Saturday, March 18, 2006

A Normal Life

Irving Stone wrote a novel based on the life and struggles of Vincent Van Gogh. It's interesting to reflect on the fact that a man who's paintings hang on some of the most coveted wall space on planet earth only ever sold one of them during his lifetime (and not for very much). He was almost universally rejected as an artist. He died of a self inflicted gun shot wound in his mid thirties while broke, broken and ignored.

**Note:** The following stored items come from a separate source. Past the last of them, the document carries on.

Computed values

AuGaS2 in P3m1 by DFT (PBE) → density 6.160 g/cm³, mean distance to the nearest neighbour 2.304 Å, lattice constant a 3.927 Å, lattice constant c 6.678 Å, mean distance from the S site to its 4 nearest neighbours 2.446 Å
W3MoS2Se6 in Pm, +4.5% uniaxial strain along [010] by PBE+D3(BJ) → lattice constant a 5.564 Å, lattice constant b 3.390 Å, lattice constant c 12.54 Å, density 8.322 g/cm³, mean distance to the nearest neighbour 2.464 Å, shortest distance from Mo to its first shell of neighbours 2.398 Å
GeSe2, sheet by SCAN → calculated band gap 0.97 eV
strontium indium aluminum oxide SrInAlO4 in R3m by MACE-MPA-0 (machine-learned potential) → formation energy -2.40 eV/atom
hafnium niobium carbide HfNb2C3 in C2/m by SevenNet-l3i5 (machine-learned potential) → volume 11.8 Å³/atom
CeAsS in P4/nmm by DFT (PBE) → density of states within about 0.2 eV of the Fermi level 1.790 states/eV per atom, spin polarisation near the Fermi level 82.27 %, largest spin moment on one atom 0.631 μB
Sc2CoSiAs4 in P-6m2 by PET-OMat-S (machine-learned potential) → lowest optical phonon at the zone centre (negative if imaginary) -146.8 cm⁻¹
Zr3Ti4N7 in R3m, +3% uniaxial strain along [0001] by DFT (PBE) → calculated band gap 0.00 eV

Van Gogh's life makes the process of creating look thankless, lonely and uncertain. Definitely not the glorious road some of us have painted in our minds. In the midst of that journey, one man says to Vincent, "Normal men don't create works of art. They eat, sleep, hold down routine jobs and die. You are hypersensitive to life and nature; that's why you are able to interpret for the rest of us. But if you are not careful, that very hypersensitiveness will lead you to your destruction. The strain of it breaks every artist in time."

After the fact, we (the rest of the world) see revolutionaries in quite a different light than we do during the process of revolutiontion itself. They didn't do it for applause, and seldom (if ever) got it. They did it because something more important captured their imagination and they pursued it at whatever cost. That challenges me to consider the reasons why I do what I do. It challenges me to change the way I look at the potential Van Gogh's of our time.

Friday, March 17, 2006

An Honest Question

True, it carries an edge and a bit of baggage, but the for the sake of poking and prodding...

Here goes...

Are rows and rows of drab suits on Sunday morning all staring at one man talking really the spark that lights the fuse to redemption?

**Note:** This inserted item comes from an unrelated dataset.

formula; system; functional; remark; molecular adsorption energy (negative if bound) [eV]
a-Al2O3 with a surface OH coverage of 7.2 per nm²; "tricarbonyl(cycloheptatriene)molybdenum adsorbed on a full inhibitor layer of ethanol (bound by EtOH + OH* → C2H5O* + H2O; 5.4 per nm²), less one molecule per cell,, 1.11 nm² cell"; r²SCAN+rVV10; "not checked against measurements; one patch of a glass that a learned potential made; the slab has a lower form"; -0.96
a-SiO2 with a surface OH coverage of 4.1 per nm²; "MoO2Cl2 adsorbed on a full inhibitor layer of pinacolborane (bound by HBpin + H* → BC6H12O2* + H2; 2.8 per nm²), less one molecule per cell,, 1.45 nm² cell"; optB88-vdW//r²SCAN+rVV10; "not checked against measurements; one patch of a glass that a learned potential made; the slab has a lower form"; -0.78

What's the rest of the story?

Wednesday, March 01, 2006

A Phrase I Cannot Accept

Since this is a forum and not a pulpit - and since I am a human being more than I am a pastor, I want to admit something potentially controversial about the whole realm of faith. And I want to do it because I also think it's healthy. I have such a hard time with the phrase "God told me so" that I think I'm at the place where I can no longer accept it carte blanche.

Does God speak to us? I'm sure He does. Does that extend into the realm of things where we would need to say, "God told me so" in order to get our ideas accepted? I'm not so sure. It's untestable. It's unprovable. It can't be questioned. I'm not sure any human being can be trusted to self-police such an important thing as that. It effectively puts you beyond the realm of question.

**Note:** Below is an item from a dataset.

First-principles data

Q: What does a search for hops corrected in HSE06 (with a learned potential, which alone relaxed some or all structures) give for SrCa2N2 (space group C2/m) (ion: Ca, by: vacancy, directions: 1)?
A: The activation energy for calcium migration by the vacancy mechanism along the most favourable path, calculated with HSE06 is 0.54 eV.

It's such a subtle, delicate thing to pick between the thoughts that come from us and the thoughts that might not. True, I believe I have been impacted. In Christianity, my faith comes in large part from the fact that I have stared deeply into this thing and found NOT what I WANTED to see, but something better than I could have wanted. I have seen more than what I could have put there. But still - it's such a subtle, delicate thing.

The force of our own voice, the complexity of layers in our own mind, can we really pick through these things well enough to be able to say to someone else: "God told me so. Don't ask questions. Don't wonder about it. He told me. It's all you need to know. Just trust ME."

To be able to say all that, one also has to be able to hold their entire human fallenness and subtlety in check, alone, unquestioned. And all THAT is akin to saying you can hold a hurricane in one hand and thread a needle with the other.

Why can't we share our impressions as impressions? The idea of a church of many includes a principle that together, we can all hear more of God than any one of us can alone. We may very well NEED each other to be able to pick through the maze of our own thinking. How do I know? I think God told me so.